The last four days have felt like real winter. The thermometer has hardly risen above zero since I arrived here. The cold bites my cheeks as soon as I step outside and the snow crunches underfoot. Through the picture windows in front of the table where I work, I look out onto a landscape of snow-covered hills and woods, rugged white peaks in the distance.
I’ve always associated this place with winter. 24 years ago we came to live here, a mile up the glen from where I am now. We were newly married with one small child and one imminently due. It was February and the day we moved in there was a blizzard. Alone in an overladen car, I gingerly led the procession of two removal vans, followed by Sarah and our small daughter Anna, over the ten miles of exposed hill road that leads here from Pitlochry.
As I drove off the hill and down into the head of the glen, something stepped out into the road and stood there in the swirling snowflakes. It was a large stag. It calmly watched me approach and only when I was almost too close to stop, vaulted the fence on the other side of the road and vanished into the blizzard. I took it as an omen. We were intensely happy in our new home, and in the seven years we lived here I never saw another stag on that road.
There was always a romance about winter during that time. It felt like a real season, and this a place that suited it. A couple of years after moving here we had one of the heaviest snowfalls I’ve ever experienced in Scotland, followed immediately by torrential rain which unleashed tremendous floods down the Tay valley and inundated parts of Perth. A couple of years after that the thermometer hit minus 19 just after Christmas, and for several days the air glittered with ice particles.

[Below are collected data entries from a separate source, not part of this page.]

{"formula": "monoclinic (P21/c) ZrO2 with Ga on 6.25% of the cation sites and F on 3.12% of the anion sites", "case": "stress-free, one quasi-random Zr30Ga2O62F2 cell", "xc": "r²SCAN+rVV10", "remark": "not checked against measurements", "⟨ε∞⟩": 4.76}
{"formula": "monoclinic (P21/c) ZrO2 with Al on 12.5% of the cation sites and compensating vacancies on 3.12% of the O sites, with the dopants filling adjacent cation planes in turn, normal to the polar phase's a axis", "case": "stress-free, Zr28Al4O62 cell", "xc": "r²SCAN+rVV10", "remark": "not checked against measurements", "⟨ε∞⟩": 4.66}
{"formula": "tetragonal (P42/nmc) Hf0.5Zr0.5O2 with N on 3.12% of the anion sites and compensating vacancies on 1.56% of the O sites", "case": "clamped to the polar phase's (001) plane at 0% biaxial strain, in its own lowest orientation, one quasi-random Hf16Zr16O61N2 cell", "xc": "GGA-PBEsol", "remark": "not checked against measurements; the tetragonal cell is distorted, and is tetragonal only on average", "⟨ε∞⟩": 5.43}
{"formula": "polar o-Hf0.5Zr0.5O2 with 18.8% of the cations replaced by Sm and 4.69% of the O sites left vacant as compensation", "case": "relaxed lattice parameters and positions (zero stress), one Hf13Zr13Sm6O61 SQS, no configurational averaging", "xc": "GGA-PBEsol", "remark": "not checked against measurements; the polar phase is strongly distorted; a more distorted form of the stress-free polar phase is lower", "⟨ε∞⟩": 5.12}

Computed values

We ran r²SCAN+rVV10 on rescaled rev-vdW-DF2 geometries on one tantalum atom incorporated in gamma-phase TiAl at the aluminum lattice site 2.7 Å below the (110) surface terminated by aluminum (indices of the four-atom cell) (remark: the same calculation in rev-vdW-DF2 missed its lab check on pure metals; the slab may have a lower magnetic state) and found that its substitution energy (Ta taken from solid Ta, Al returned to solid Al) is 1.28 eV and its segregation energy (from the like site 5.5 Å deep, negative if this site is favored) is 0.07 eV. We ran r²SCAN on Cl-doped Cu(111)/bcc Ta(110) coincidence interface (one solute atom per 0.78 nm², matched at 14:10 surface cells, rotated by 10.2°, Ta strained by 3.1% and -2.7%) (remark: not checked against measurements; an idealized interface, with no sites tried inside the Ta; the conductor would break within itself first) and found that its free-surface segregation energy from a substitutional site in bulk Cu (negative if bound) (solute on the Cu fracture surface) is -3.81 eV.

Simulation summary

[DFT (r2SCAN)] Σ35 (513)[11-2] symmetric tilt grain boundary in rock-salt HfN: shortest Hf-Hf distance = 3.04 Å, shortest Hf-N distance = 2.06 Å, shortest N-N distance = 2.64 Å
[DFT (r2SCAN)] (012) twin boundary in monoclinic HfO2 (remark: a lower structure may exist; may depend on the cell's size; the boundary is a wide layer): shortest Hf-Hf distance = 3.04 Å, shortest Hf-O distance = 2.01 Å, shortest O-O distance = 2.50 Å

{"compound": "lanthanum cobalt boride LaCo2B2", "space_group": "I4/mmm, tetragonal", "method": "PET-MAD-S 1.6 (machine-learned potential)", "volume [Å³ per atom]": 13.1}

Though this was nothing compared to the story we heard from the old boy who came to do some painting for us shortly after we had moved in. As a young apprentice in 1947, he had been working on a big house in a neighbouring glen. In late November the snow came down and he and his workmates were trapped there for six weeks. The lady of the house put them up in a cottage and taught them to play bridge. When they eventually got out, he said, they were walking over the tops of the telegraph poles.
Snow or no snow, this beautiful place is one I feel a powerful connection with. Leaving that house was in many ways one of the most difficult things I’ve ever done. There were sound reasons for it but the emotional wrench was almost unbearable. We sold the house to friends, as it happens. There’s a standing invitation to visit but I’ve never been back.

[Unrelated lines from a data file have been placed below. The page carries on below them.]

With r2SCAN+rVV10, we obtain for a short-circuited Ru(0001)/Hf0.5Zr0.5O2(111)/Ru(0001) capacitor with a polar Pca2_1 film (6 cation planes thick, ordered alloy, hcp Ru strained to fit the film, abrupt single-domain model, polarization counted from cubic fluorite, with La in place of all the outermost cations and 1/2 O removed for each outermost cation at its top interface, polarized toward the top interface, at the interface that the polarization points away from) (remark: not checked against measurements) a 2D density of Hf(film)···Ru(electrode) close contacts of 15.5 per nm², a shortest distance from a film hafnium atom to an electrode ruthenium atom of 3.00 Å and a mean contact distance d(Hf_film–Ru_electrode) of 3.43 Å.
With r2SCAN+rVV10, we obtain for a shorted HfO2 FeCAP (Pca21 phase, (001) orientation) with RuAl(110) on both sides (8 cation planes thick, CsCl-type RuAl strained to fit the film, abrupt single-domain model, polarization counted from cubic fluorite, at the interface that the polarization points away from) (remark: not checked against measurements) a 2D density of Hf(film)···Ru(electrode) close contacts of 11.5 per nm², a shortest distance from a film hafnium atom to an electrode ruthenium atom of 2.67 Å, a mean contact distance d(Hf_film–Ru_electrode) of 3.24 Å, a 2D density of Hf(film)···Al(electrode) close contacts of 7.6 per nm², a shortest distance from a film hafnium atom to an electrode aluminum atom of 2.89 Å and a mean contact distance d(Hf_film–Al_electrode) of 3.17 Å.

{"compound": "wurtzite GaP", "system": "uniaxial ε_[0001] = -2.4%, ε⊥ = 0", "method": "DFT (PBEsol)", "remark": "without LO-TO splitting", "ω_max(Γ) [cm⁻¹]": 386, "observed": "unstrained GaP (zinc blende, F-43m): highest zone-centre phonon = 367 cm⁻¹ (Raman spectroscopy)"}
{"compound": "PtFe", "space_group": "Pm-3m, no. 221", "method": "WC", "remark": "not the ground state", "magnetic moment per atom [μB/atom]": 1.72, "observed": "PtFe (P4/mmm): net moment = 1.7 μB/atom"}
{"compound": "Bi2O2Se", "space_group": "I4/mmm", "system": "-1.6% biaxial strain in the (001) plane", "method": "GLLB-SC", "theoretical lowest direct bandgap [eV]": 2.553}
{"compound": "NbSiC2", "space_group": "P3m1, no. 156", "method": "PET-OMAD-S (machine-learned potential)", "lowest q = 0 optical phonon frequency ν_opt (minus sign if imaginary) [cm⁻¹]": 50.60}
{"compound": "zinc-blende InAs", "system": "+2.25% biaxial (110) strain at constant perpendicular cell length", "method": "DFT (PBE)", "lowest q = 0 optical phonon frequency ν_opt (minus sign if imaginary) [cm⁻¹]": 187.3}
{"compound": "SnZnMgO4", "space_group": "Imma, no. 74", "system": "(001)-plane biaxial strain: +3%", "method": "DFT (PBEsol)", "CBM effective mass [m₀]": 0.27}
{"compound": "Bi2TaScCl2", "space_group": "P2/m, no. 10", "method": "r²SCAN+D3(BJ)", "cell volume per atom [A^3/atom]": 25.2}
{"compound": "In2Sc3N5", "space_group": "R-3m, no. 166", "system": "(0001)-plane biaxial strain: -1.5%", "method": "DFT (PBEsol)", "perpendicular strain ε⊥ along the (0001) normal [%]": 0.827}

Curious then, that I’m so happy to be back in the glen. What this suggests to me is that a connection with place in the broader sense – with the lie of the land and its natural features, with the spirit present in the bend of a field where it meets a wood, or a crescent of turf between a river and the foot of a hill – is not the same as connection with bricks and mortar and the emotional ties they come to represent.

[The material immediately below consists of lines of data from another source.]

According to LDA (VWN), rutile-type PdF$_{2}$ (started as Pnnm) (remark: doubtful: it includes the strain energy of another functional's geometry) has an energy relative to the rutile structure of -0.020 meV/atom.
Computed values

HSE06+D3(BJ) run on C10H5ClO3 (P-1), pressurized to 6 GPa finished: theoretical Eg = 3.58 eV
DFT (PBEsol) run on Pt3Ti3Ge2Si (Imm2), (001)-plane biaxial strain: +1.6% finished: mh* (harmonic average over directions) = 0.701 m_e, energy relative to the unstrained structure = 5.219 meV/atom, average in-plane stress (σxx + σyy)/2 (tensile > 0) = 3.143 GPa
r2SCAN+rVV10+SOC run on Cr2VTa5 (I4/mmm), +4.5% biaxial strain in (110), no Poisson relaxation (remark: doubtful: the average over energy may be far from the value at the Fermi level itself, and can even change the other way) finished: D(E) averaged from about 0.2 eV below to about 0.2 eV above EF = 1.338 states/eV per atom
r2SCAN+rVV10 run on InTa3Bi5 (P6/mmm) finished: theoretical Eg = 0.00 eV
DFT (r2SCAN) run on Co3As (Pm-3n) finished: D(E) averaged from about 0.2 eV below to about 0.2 eV above EF = 0.886 states/eV per atom, spin polarisation in the vicinity of the Fermi level = -70.55 %, single-crystal elastic constant C11 = 312.4 GPa, single-crystal elastic constant C12 = 107.3 GPa, single-crystal elastic constant C44 = -3.37 GPa, highest spin moment of any atom = 1.706 μB
SevenNet-0+D3(BJ) (machine-learned potential) run on Ca5N2SeS (Cm) finished: lowest zone-center optical phonon frequency (negative if imaginary) = 83.48 cm⁻¹
SCAN+rVV10 run on AlGa3PAs3 (P3m1), (10-10)-plane biaxial strain: +2% finished: electron effective mass m* = 0.07 m_e
PET-OMAD-S (machine-learned potential) run on SnSTe (R-3m) (remark: doubtful: it includes the strain energy of another functional's geometry) finished: ΔHf = -0.19 eV per atom
OFR2 run on Ga2Mn3Si (Cmmm) finished: total magnetic moment per atom = 1.22 μB per atom
DFT (r2SCAN) run on MgB4 (Pnma), +2.4% biaxial strain in the (001) plane finished: mh* (harmonic average over directions) = 0.157 m_e, energy relative to the unstrained structure = 9.563 meV/atom, average in-plane stress (σxx + σyy)/2 (tensile > 0) = 7.206 GPa
MACE-MPA-0 (machine-learned potential) run on AuCrZr2 (P4/mmm) finished: ΔHf = -0.18 eV per atom
DFT (PBEsol) run on Ir6CrTi (P4/mmm) finished: lowest zone-center optical phonon frequency (negative if imaginary) = 110.4 cm⁻¹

1. zirconium titanium oxide (ZrTiO4) [I-4m2]: PBE0 calculated E_g^dir 4.814 eV [measured: ZrTiO4 (alloy, Pbcn): band gap = 3.65 eV (diffuse reflectance at room temperature)]
2. B2NAs [C2/m]: rVV10 near-Fermi-level density of states (DOS, window half-width ≈ 0.2 eV) 0.146 states/eV per atom
3. lanthanum lutetium oxide (LaLuO3) [I4/mcm]: GGA-PBE E_f -3.3 eV per atom
4. silver oxide (AgO) [P4_2/mmc], +0.75% biaxial strain in the (001) plane: GGA-PBEsol (remark: without LO-TO splitting) highest-frequency Γ mode without LO–TO splitting 473 1/cm
5. Ni-Fe compound NiFe [P4/nmm], -1% biaxial strain in the (110) plane: GGA-PBEsol net spin moment 1.5 μB per atom [measured: unstrained Fe0.5Ni0.5 (alloy, Fm-3m): saturation moment per atom = 1.65 μB (magnetisation)]
6. potassium bismuth chloride (KBiCl4), nanosheet, on the lattice of AgBiCl4: DFT-LDA E_vac − E_CBM 5.1 eV
7. Mo3Nb3CN5 [P3m1]: GGA-PBE crystallographic density D_x 8.324 g cm⁻³, mean nearest-neighbour distance 2.138 Å, lattice parameter a 3.174 Å, c 14.83 Å, mean bond length between the Nb site and its 6 nearest neighbours 2.222 Å
8. cesium mercury bismuth chloride (Cs2HgBiCl6) [P4/mmm]: revPBE+D3(BJ) near-Fermi-level density of states (DOS, window half-width ≈ 0.2 eV) 0.200 states/eV per atom
9. Zn2SSe [R3m]: GGA-PBE (remark: without LO-TO splitting) highest-frequency Γ mode without LO–TO splitting 285 1/cm
10. hafnium molybdenum nitride (HfMoN2) [P-3m1], -4.5% biaxial strain in the (0001) plane, other dimensions held: GGA-PBE mean nearest-neighbour distance 2.167 Å, distance from hafnium to the closest atom in its first coordination shell 2.216 Å, longest center-to-vertex distance in the Hf coordination polyhedron 2.216 Å
11. Pb5Se4Te [C2/m], at 0.5 GPa: PET-MAD-S 1.6 (machine-learned potential) cell volume per atom 30 Å3/atom
12. Ti [Im-3m]: r²SCAN+D3(BJ) near-Fermi-level density of states (DOS, window half-width ≈ 0.2 eV) 2.139 states/eV per atom, mean Fermi velocity ⟨v_F⟩ 3.103 10⁵ m/s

It’s this connection, the more elemental one, with place, that fuels my writing this snowy week – even though my imagination has me in the swelter of Amazonia, where my story is partly set. As soon as I lift my head and leave the creative trance, I fall under another spell, the winter spell, and I think how impoverished we are by the lessening of the seasons. We need opposites, contradictions, extremes. They sharpen us and quicken us. Perhaps they even help us write better books.